**Exercise instructions:** Copy each line below containing "hexagonal".
┌─ Source records
[optB88-vdW] trigonal PtSeTe (space group P3m1), -3.6% biaxial strain in the (10-10) plane, other dimensions held: mean density of states in a window of roughly ±0.2 eV centred on EF = 0.362 states/eV per atom, ΔE vs. the undeformed cell = 29.25 meV per atom, avg. in-plane stress (+ = tension) = -5.992 GPa
[rev-vdW-DF2] trigonal TiNb₂MoN₄ (space group P3̄m1), -1.5% biaxial strain in the (0001) plane: mean density of states in a window of roughly ±0.2 eV centred on EF = 0.365 states/eV per atom
[DFT (PBEsol)] cubic Eu₂HgCd (space group Fm3̄m) (remark: doubtful): mean density of states in a window of roughly ±0.2 eV centred on EF = 1.103 states/eV per atom, near-EF spin polarization = 50.80 %
[DFT (PBEsol)] rhombohedral yttrium nickelate (YNiO₃) (space group R3̄c), on the lattice of LaNiO3: mean density of states in a window of roughly ±0.2 eV centred on EF = 0.343 states/eV per atom, near-EF spin polarization = -26.12 %, largest atomic spin magnetic moment = 0.488 μB [lab value: unstrained YNiO3 (phase not stated): ordered moment 0.7 μB (for Ni, Ni4+ site, contracted octahedra, neutron diffraction)]
[DFT-LDA] WTiSSe3 (space group P3m1): mean density of states in a window of roughly ±0.2 eV centred on EF = 0.264 states/eV per atom
[MS2] rhombohedral ZnSnBi₂ (space group R3m), +4.5% shear strain between [11-20] and [0001]: mean density of states in a window of roughly ±0.2 eV centred on EF = 0.158 states/eV per atom, avg. Fermi velocity vF = 5.947 10⁵ m/s
[DFT (PBEsol)] CoAg3 (space group Cmmm): mean density of states in a window of roughly ±0.2 eV centred on EF = 0.795 states/eV per atom, avg. Fermi velocity vF = 4.059 10⁵ m/s, near-EF spin polarization = -62.80 %, largest atomic spin magnetic moment = 1.771 μB
[PBE+D3] monoclinic CuIn₄AuSn₄ (space group C2) (remark: doubtful: the k-mesh, or the interpolation on it, may be too coarse): mean density of states in a window of roughly ±0.2 eV centred on EF = 0.372 states/eV per atom
[DFT (PBEsol)] hexagonal NbMnSi (space group P6̄2m), -1.5% biaxial strain in the (0001) plane: mean density of states in a window of roughly ±0.2 eV centred on EF = 0.697 states/eV per atom, near-EF spin polarization = 21.86 %, largest atomic spin magnetic moment = 0.773 μB, ΔE vs. the undeformed cell = 4.817 meV per atom, avg. in-plane stress (+ = tension) = -3.822 GPa
[DFT-LDA] orthorhombic MgAg₂ (space group Immm), -2.25% uniaxial strain along [001], other dimensions held: mean density of states in a window of roughly ±0.2 eV centred on EF = 0.285 states/eV per atom, avg. Fermi velocity vF = 12.57 10⁵ m/s, ΔE vs. the undeformed cell = 4.508 meV per atom, uniaxial stress σ (positive in tension) = -3.998 GPa
[DFT (PBEsol)] tetragonal copper aluminum dioxide (CuAlO₂) (space group I4̄2d), +1.6% biaxial strain in the (001) plane (remark: doubtful): mean density of states in a window of roughly ±0.2 eV centred on EF = 0.103 states/eV per atom
[DFT (PBEsol)] nickel (Ni): mean density of states in a window of roughly ±0.2 eV centred on EF = 1.644 states/eV per atom, avg. Fermi velocity vF = 2.882 10⁵ m/s, near-EF spin polarization = -79.76 %, VRH shear modulus G = 107.2 GPa, isotropic Young's modulus in the Voigt–Reuss–Hill (VRH) scheme = 277.8 GPa, elastic modulus C11 = 314.4 GPa [lab value: shear modulus 78 GPa (approximate), Young's modulus 205 GPa (fcc, 288 K), C11 261.2 GPa (0 K)]
[optB88-vdW] trigonal TaSn₂S₃Se₃ (space group P3m1), at 1.5 GPa: mean density of states in a window of roughly ±0.2 eV centred on EF = 0.275 states/eV per atom
[PBE+D3(BJ)] orthorhombic elemental sulfur (S) (space group Pbam), +2% uniaxial strain along [001], other dimensions held: mean density of states in a window of roughly ±0.2 eV centred on EF = 0.514 states/eV per atom, avg. Fermi velocity vF = 6.991 10⁵ m/s, uniaxial stress σ (positive in tension) = 4.529 GPa
[DFT (r2SCAN)] dhcp Pd (space group P63/mmc): mean density of states in a window of roughly ±0.2 eV centred on EF = 2.145 states/eV per atom, avg. Fermi velocity vF = 2.372 10⁵ m/s, energy per atom referenced to the I4/mmm structure = -19.02 meV per atom
[optB86b-vdW] hexagonal Pt₂Ge (space group P6₃/mmc), at 4.5 GPa: mean density of states in a window of roughly ±0.2 eV centred on EF = 0.582 states/eV per atom
[DFT-LDA] orthorhombic PtNiGeSi (space group Pmn2₁): mean density of states in a window of roughly ±0.2 eV centred on EF = 0.261 states/eV per atom
[DFT-LDA] fluorite-type PtSn2 (space group Fm-3m): mean density of states in a window of roughly ±0.2 eV centred on EF = 0.341 states/eV per atom, VRH shear modulus G = 27.96 GPa, isotropic Young's modulus in the Voigt–Reuss–Hill (VRH) scheme = 77.55 GPa, elastic modulus C11 = 159.8 GPa, elastic modulus C12 = 91.41 GPa, elastic modulus C44 = 24.42 GPa
[PBE+D3(BJ)] TaMoAs2Cl2 (space group Cm), -2.4% uniaxial strain along [001]: mean density of states in a window of roughly ±0.2 eV centred on EF = 0.492 states/eV per atom, ΔE vs. the undeformed cell = 6.202 meV per atom, uniaxial stress σ (positive in tension) = -4.193 GPa
[rev-vdW-DF2] trigonal ZrTaTe₄ (space group P3̄m1), +1.5% uniaxial strain along [11-20]: mean density of states in a window of roughly ±0.2 eV centred on EF = 0.574 states/eV per atom
[DFT (PBE)] HfTaNb2N4 (space group Pmm2), -1.5% biaxial strain in the (001) plane, other dimensions held: mean density of states in a window of roughly ±0.2 eV centred on EF = 0.317 states/eV per atom
[PBEsol+SOC] B2 ScCu (space group Pm3̄m): mean density of states in a window of roughly ±0.2 eV centred on EF = 0.666 states/eV per atom, avg. Fermi velocity vF = 4.952 10⁵ m/s
[DFT (PBEsol)] rhombohedral Ti₄CN₃ (space group R3̄m): mean density of states in a window of roughly ±0.2 eV centred on EF = 0.354 states/eV per atom
[DFT-LDA] trigonal NaAu₂Ni₂P₄ (space group P3̄m1) (remark: doubtful): mean density of states in a window of roughly ±0.2 eV centred on EF = 0.492 states/eV per atom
└─
**Exercise output:**
[DFT (PBEsol)] hexagonal NbMnSi (space group P6̄2m), -1.5% biaxial strain in the (0001) plane: mean density of states in a window of roughly ±0.2 eV centred on EF = 0.697 states/eV per atom, near-EF spin polarization = 21.86 %, largest atomic spin magnetic moment = 0.773 μB, ΔE vs. the undeformed cell = 4.817 meV per atom, avg. in-plane stress (+ = tension) = -3.822 GPa
[optB86b-vdW] hexagonal Pt₂Ge (space group P6₃/mmc), at 4.5 GPa: mean density of states in a window of roughly ±0.2 eV centred on EF = 0.582 states/eV per atom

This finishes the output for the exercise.